*Task prompt*: In the forum post about reading Unicode (Big-Endian) text files, which function is used for test, to write a simple UTF-16BE file?

Top of Text segment

Re: How to read Unicode(Big-Endian) text file(s) in Non-MFC

From:

"Giovanni Dicanio" <giovanni.dicanio@invalid.com>

Newsgroups:

microsoft.public.vc.language

Date:

Tue, 19 Feb 2008 00:12:19 +0100

Message-ID:

<ehNgwPocIHA.2688@TK2MSFTNGP06.phx.gbl>

"meme" <meme@myself.com> ha scritto nel messaggio
news:eALO1CmcIHA.4140@TK2MSFTNGP04.phx.gbl...

so I tried ......following.....but I think I missed or messed up something
and therefore all I see some junk characters when executed ..... :(

You can solve this problem in several ways, there's no one single way.

You might consider this code of mine (need more test, and can be optimized,
but seems to work).
I've put comments in code, so you can read them.

(I hope that Outlook Express does not scramble the pasted lines...)

You should pay attention to the code of the function ReadFileUtf16BE(), that
reads the content of a UTF-16 BE file, and stores it into a Unicode UTF-16
(LE) string (I used std::wstring, but you can use CStringW as well).

The function WriteFileUtf16BE() is used for test (to write a simple UTF-16BE
file).

In your main(), you can use them like this:

<code>

    // Write a test file...
    WriteFileUtf16BE(_T("test"));

    // Read file content
    std::wstring fileText;
    ReadFileUtf16BE(_T("test"), fileText);
    // ...should check return code, if false --> error

    // Show it
    MessageBoxW( NULL, fileText.c_str(), L"File content:", MB_OK);

</code>

Here are the functions:

<code>

// Swap bytes
inline void SwapBytes(BYTE & b1, BYTE & b2)
{
    BYTE temp = b1;
    b1 = b2;
    b2 = temp;
}

//
// Reads a UTF-16 BE file, and returns a Unicode string with its content.
// Returns 'true' on success, 'false' on error.
//
bool ReadFileUtf16BE(
    LPCTSTR filename, // [in] filename
    std::wstring & text // [out] file string content
)
{
    // Clear output parameter (set to empty string)
    text = L"";

    // Check filename input parameter
    ASSERT( filename != NULL );
    if ( filename == NULL )
        return false;

    //
    // Open file
    //
    FILE * file = _tfopen(filename, _T("rb"));
    ASSERT( file != NULL );
    if ( file == NULL )
        return false;

    //
    // Check that file is UTF-16 BE
    //
    BYTE bom[2];
    if ( fread( bom, sizeof(bom), 1, file) != 1 )
    {
        // No UTF-16 BE (BOM does not match)
        ASSERT(FALSE);

        fclose(file);
        return false;
    }

    // UTF-16 BE BOM is FE FF
    if ( bom[0] != 0xFE && bom[1] != 0xFF )
    {
        // No UTF-16 BE (BOM does not match)
        ASSERT(FALSE);

        fclose(file);
        return false;
    }

    //
    // Get file size, in bytes
    //
    fseek(file, 0L, SEEK_END);
    long size = ftell(file);

    // To correctly compute size, we should exclude BOM (-2 bytes),
    // but we need to consider string termination L'\0' (+2 bytes).

Bottom of Text segment
Top of Listed records

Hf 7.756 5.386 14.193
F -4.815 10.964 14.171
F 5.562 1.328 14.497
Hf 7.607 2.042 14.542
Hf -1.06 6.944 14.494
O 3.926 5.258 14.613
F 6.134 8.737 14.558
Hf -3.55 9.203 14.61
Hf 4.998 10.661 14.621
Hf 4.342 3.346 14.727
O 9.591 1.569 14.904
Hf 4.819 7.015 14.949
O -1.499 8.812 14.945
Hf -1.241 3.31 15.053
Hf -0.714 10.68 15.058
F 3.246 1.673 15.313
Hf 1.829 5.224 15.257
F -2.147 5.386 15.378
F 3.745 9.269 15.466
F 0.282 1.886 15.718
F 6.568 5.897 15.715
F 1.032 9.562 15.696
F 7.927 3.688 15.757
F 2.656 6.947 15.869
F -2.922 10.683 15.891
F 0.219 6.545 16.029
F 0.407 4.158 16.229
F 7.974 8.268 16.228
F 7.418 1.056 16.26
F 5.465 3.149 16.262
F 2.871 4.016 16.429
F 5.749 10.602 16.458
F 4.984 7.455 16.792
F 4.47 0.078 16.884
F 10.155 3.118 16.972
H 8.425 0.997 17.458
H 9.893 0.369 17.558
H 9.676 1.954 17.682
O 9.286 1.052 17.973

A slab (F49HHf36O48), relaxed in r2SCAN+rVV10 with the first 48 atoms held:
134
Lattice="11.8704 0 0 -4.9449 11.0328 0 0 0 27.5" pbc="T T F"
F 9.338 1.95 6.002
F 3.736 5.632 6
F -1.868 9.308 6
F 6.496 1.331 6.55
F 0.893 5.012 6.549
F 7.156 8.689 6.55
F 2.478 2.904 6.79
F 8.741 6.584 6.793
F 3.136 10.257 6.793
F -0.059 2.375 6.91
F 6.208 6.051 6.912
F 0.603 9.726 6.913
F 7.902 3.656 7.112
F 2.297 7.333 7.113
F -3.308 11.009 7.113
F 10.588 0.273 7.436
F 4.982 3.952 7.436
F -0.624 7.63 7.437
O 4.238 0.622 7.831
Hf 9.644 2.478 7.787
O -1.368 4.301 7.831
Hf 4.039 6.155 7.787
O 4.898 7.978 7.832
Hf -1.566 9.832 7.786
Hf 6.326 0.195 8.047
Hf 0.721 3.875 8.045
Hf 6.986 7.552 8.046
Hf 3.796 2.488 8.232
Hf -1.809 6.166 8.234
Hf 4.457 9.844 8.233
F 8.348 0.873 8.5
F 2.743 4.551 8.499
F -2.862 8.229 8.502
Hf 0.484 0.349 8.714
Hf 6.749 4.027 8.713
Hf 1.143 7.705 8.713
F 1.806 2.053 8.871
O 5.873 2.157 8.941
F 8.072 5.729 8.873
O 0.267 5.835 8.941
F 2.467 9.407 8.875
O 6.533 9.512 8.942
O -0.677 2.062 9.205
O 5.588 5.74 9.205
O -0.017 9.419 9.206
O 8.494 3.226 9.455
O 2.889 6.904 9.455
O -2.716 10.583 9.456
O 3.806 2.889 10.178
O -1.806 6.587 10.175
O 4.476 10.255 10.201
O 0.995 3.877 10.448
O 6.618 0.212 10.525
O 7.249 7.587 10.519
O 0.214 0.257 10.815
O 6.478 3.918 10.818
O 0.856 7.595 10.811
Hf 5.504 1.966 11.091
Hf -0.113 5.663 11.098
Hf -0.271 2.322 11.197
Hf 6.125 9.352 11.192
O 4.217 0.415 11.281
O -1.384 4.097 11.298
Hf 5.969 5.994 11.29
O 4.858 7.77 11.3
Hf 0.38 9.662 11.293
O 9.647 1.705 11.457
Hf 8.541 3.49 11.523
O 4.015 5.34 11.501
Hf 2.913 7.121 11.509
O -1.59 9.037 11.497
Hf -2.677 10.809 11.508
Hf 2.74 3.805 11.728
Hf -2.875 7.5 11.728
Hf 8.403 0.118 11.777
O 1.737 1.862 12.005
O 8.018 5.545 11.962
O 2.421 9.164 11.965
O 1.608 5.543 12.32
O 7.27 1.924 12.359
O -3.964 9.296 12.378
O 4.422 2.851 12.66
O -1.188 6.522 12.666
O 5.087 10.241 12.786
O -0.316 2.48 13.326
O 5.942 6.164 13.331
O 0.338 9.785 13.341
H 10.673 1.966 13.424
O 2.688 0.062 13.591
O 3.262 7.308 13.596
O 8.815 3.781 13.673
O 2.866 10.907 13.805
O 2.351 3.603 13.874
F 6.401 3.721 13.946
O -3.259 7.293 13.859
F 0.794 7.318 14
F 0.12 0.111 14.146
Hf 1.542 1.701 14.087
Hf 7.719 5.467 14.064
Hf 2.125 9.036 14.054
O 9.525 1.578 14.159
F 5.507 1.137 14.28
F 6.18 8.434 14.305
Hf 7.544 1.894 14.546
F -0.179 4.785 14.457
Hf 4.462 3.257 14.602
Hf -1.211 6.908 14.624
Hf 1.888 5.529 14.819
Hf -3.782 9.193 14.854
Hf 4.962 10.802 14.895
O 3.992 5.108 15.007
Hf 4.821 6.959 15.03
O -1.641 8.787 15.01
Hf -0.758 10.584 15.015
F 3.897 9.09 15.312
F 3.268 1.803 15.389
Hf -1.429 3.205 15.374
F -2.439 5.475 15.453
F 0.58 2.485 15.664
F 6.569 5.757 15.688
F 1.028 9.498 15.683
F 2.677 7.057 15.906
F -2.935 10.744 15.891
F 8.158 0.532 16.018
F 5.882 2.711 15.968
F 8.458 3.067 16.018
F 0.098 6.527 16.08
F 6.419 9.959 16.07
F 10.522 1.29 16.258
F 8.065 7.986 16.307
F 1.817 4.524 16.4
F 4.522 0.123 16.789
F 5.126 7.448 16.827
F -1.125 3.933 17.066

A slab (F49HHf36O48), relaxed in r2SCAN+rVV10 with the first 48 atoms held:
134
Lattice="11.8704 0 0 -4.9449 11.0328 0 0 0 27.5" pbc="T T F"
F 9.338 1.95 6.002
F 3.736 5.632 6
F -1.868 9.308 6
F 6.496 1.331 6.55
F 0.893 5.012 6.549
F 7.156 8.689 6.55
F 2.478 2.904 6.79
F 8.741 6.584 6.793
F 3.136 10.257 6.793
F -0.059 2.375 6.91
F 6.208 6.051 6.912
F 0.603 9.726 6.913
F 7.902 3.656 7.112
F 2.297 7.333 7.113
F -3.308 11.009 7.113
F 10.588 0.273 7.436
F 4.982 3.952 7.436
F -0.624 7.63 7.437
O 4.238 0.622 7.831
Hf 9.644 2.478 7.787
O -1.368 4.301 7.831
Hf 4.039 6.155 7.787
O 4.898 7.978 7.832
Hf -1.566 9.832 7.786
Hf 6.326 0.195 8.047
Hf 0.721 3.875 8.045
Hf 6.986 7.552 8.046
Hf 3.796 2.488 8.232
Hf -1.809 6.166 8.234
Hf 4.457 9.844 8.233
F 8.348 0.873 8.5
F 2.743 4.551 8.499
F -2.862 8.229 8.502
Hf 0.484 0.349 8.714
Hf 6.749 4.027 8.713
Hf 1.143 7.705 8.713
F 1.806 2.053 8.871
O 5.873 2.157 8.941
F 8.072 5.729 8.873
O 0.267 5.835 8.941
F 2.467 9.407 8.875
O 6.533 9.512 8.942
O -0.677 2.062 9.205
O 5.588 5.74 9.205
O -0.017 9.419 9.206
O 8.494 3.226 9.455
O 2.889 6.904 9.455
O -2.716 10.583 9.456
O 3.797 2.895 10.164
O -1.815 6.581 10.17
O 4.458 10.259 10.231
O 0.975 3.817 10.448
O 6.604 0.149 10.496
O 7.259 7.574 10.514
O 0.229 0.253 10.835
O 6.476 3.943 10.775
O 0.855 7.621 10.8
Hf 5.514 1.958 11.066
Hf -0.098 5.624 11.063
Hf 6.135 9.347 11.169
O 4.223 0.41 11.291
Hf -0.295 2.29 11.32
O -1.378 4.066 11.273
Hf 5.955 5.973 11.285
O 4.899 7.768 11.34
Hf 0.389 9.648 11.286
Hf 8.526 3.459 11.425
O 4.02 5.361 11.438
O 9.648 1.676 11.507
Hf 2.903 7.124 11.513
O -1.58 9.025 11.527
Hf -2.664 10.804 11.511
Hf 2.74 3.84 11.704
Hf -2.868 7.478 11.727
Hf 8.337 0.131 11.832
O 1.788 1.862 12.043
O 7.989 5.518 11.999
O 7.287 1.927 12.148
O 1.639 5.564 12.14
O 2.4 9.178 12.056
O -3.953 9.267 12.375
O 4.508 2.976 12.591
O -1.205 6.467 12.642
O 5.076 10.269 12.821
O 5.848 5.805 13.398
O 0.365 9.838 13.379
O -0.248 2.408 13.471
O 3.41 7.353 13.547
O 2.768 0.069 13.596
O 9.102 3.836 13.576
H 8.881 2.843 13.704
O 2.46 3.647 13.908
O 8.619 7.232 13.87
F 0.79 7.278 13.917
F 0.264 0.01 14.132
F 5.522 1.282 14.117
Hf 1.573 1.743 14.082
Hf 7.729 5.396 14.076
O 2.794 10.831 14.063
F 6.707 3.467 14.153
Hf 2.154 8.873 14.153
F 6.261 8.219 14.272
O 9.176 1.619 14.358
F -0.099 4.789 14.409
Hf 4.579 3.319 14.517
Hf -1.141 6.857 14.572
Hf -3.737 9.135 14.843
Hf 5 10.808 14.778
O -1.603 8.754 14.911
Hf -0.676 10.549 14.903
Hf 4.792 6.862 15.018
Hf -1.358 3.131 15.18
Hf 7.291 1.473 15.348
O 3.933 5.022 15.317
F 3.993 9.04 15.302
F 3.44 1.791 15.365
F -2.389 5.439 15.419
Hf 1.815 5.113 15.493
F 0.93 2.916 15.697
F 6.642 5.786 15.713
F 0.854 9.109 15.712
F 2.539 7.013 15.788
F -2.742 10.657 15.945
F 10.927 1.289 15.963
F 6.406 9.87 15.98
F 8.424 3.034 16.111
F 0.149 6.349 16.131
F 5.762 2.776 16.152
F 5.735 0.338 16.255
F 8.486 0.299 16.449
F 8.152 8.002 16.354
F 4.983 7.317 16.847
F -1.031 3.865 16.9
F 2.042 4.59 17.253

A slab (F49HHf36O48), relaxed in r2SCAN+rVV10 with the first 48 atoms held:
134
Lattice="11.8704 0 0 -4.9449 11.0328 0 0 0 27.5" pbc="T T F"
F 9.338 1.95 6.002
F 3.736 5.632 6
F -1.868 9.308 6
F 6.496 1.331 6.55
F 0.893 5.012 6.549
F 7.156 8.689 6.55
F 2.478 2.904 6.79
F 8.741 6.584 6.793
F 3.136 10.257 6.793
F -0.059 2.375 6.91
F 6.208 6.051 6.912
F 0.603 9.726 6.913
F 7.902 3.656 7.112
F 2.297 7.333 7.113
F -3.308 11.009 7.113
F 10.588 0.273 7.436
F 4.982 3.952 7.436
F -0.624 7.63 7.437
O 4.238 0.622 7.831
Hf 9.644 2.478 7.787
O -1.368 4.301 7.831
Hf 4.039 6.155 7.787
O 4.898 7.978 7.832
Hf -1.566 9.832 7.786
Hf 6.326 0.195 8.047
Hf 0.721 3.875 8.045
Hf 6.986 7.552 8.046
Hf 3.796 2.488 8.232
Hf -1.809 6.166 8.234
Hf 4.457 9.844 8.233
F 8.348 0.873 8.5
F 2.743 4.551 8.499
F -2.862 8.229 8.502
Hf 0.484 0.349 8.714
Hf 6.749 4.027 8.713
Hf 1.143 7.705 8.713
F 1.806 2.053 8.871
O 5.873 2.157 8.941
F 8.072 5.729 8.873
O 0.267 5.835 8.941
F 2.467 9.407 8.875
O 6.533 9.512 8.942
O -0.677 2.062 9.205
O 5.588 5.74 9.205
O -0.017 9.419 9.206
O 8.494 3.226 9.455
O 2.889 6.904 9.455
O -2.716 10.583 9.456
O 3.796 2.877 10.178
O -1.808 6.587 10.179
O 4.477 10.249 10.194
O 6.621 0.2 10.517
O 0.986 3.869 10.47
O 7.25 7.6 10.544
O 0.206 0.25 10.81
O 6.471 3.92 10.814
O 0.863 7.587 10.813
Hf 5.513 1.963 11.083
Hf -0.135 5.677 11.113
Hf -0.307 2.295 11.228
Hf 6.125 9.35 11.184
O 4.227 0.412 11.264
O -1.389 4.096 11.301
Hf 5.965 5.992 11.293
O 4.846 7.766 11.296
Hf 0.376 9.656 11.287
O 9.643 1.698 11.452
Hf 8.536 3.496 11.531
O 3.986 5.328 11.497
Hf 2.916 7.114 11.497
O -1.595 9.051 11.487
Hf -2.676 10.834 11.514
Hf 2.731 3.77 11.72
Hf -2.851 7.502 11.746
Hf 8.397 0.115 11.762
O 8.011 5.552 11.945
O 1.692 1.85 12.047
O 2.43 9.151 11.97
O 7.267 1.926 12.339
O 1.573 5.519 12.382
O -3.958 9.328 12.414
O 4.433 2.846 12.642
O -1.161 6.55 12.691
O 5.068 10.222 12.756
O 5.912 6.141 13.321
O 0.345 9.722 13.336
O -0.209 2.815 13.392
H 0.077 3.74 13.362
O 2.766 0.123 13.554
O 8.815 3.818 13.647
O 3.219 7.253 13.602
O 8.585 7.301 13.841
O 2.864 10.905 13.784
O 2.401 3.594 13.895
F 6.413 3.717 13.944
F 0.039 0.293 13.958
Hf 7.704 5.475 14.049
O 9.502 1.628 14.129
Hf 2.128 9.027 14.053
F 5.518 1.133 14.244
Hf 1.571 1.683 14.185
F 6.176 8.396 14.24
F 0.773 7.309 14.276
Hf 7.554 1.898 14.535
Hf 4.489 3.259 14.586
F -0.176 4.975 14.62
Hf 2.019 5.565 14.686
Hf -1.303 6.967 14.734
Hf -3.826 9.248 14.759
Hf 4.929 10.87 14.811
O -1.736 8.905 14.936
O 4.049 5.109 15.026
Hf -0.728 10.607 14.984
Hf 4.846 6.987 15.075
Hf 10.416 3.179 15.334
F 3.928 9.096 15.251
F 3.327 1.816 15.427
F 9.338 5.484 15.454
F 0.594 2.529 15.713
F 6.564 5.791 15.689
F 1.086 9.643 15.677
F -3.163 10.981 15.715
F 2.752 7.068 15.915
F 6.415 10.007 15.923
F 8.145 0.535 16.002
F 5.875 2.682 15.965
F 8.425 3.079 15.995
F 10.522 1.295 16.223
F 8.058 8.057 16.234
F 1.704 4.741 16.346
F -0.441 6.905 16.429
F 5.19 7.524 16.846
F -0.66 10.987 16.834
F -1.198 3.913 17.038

Bottom of Listed records
Top of Listed records

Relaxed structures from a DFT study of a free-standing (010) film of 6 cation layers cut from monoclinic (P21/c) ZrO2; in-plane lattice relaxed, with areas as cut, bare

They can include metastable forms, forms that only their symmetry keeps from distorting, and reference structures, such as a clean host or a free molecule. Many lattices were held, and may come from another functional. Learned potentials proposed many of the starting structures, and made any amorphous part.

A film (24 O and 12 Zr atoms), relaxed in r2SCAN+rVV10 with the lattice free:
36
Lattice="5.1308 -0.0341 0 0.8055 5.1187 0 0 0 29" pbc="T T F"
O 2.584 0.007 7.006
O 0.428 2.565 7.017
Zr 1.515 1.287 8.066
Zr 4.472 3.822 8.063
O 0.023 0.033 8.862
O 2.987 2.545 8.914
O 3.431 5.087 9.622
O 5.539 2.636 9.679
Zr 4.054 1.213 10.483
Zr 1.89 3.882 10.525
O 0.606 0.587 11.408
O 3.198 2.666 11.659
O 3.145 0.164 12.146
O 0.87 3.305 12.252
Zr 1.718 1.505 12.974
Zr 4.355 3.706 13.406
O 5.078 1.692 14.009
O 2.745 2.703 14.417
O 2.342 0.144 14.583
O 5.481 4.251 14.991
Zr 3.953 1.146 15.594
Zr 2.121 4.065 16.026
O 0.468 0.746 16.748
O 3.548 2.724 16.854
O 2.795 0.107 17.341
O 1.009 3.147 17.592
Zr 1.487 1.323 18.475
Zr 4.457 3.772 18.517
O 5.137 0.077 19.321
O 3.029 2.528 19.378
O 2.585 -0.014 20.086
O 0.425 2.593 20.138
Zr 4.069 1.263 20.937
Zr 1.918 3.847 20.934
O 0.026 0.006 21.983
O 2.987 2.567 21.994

Bottom of Listed records

*Task output*: WriteFileUtf16BE()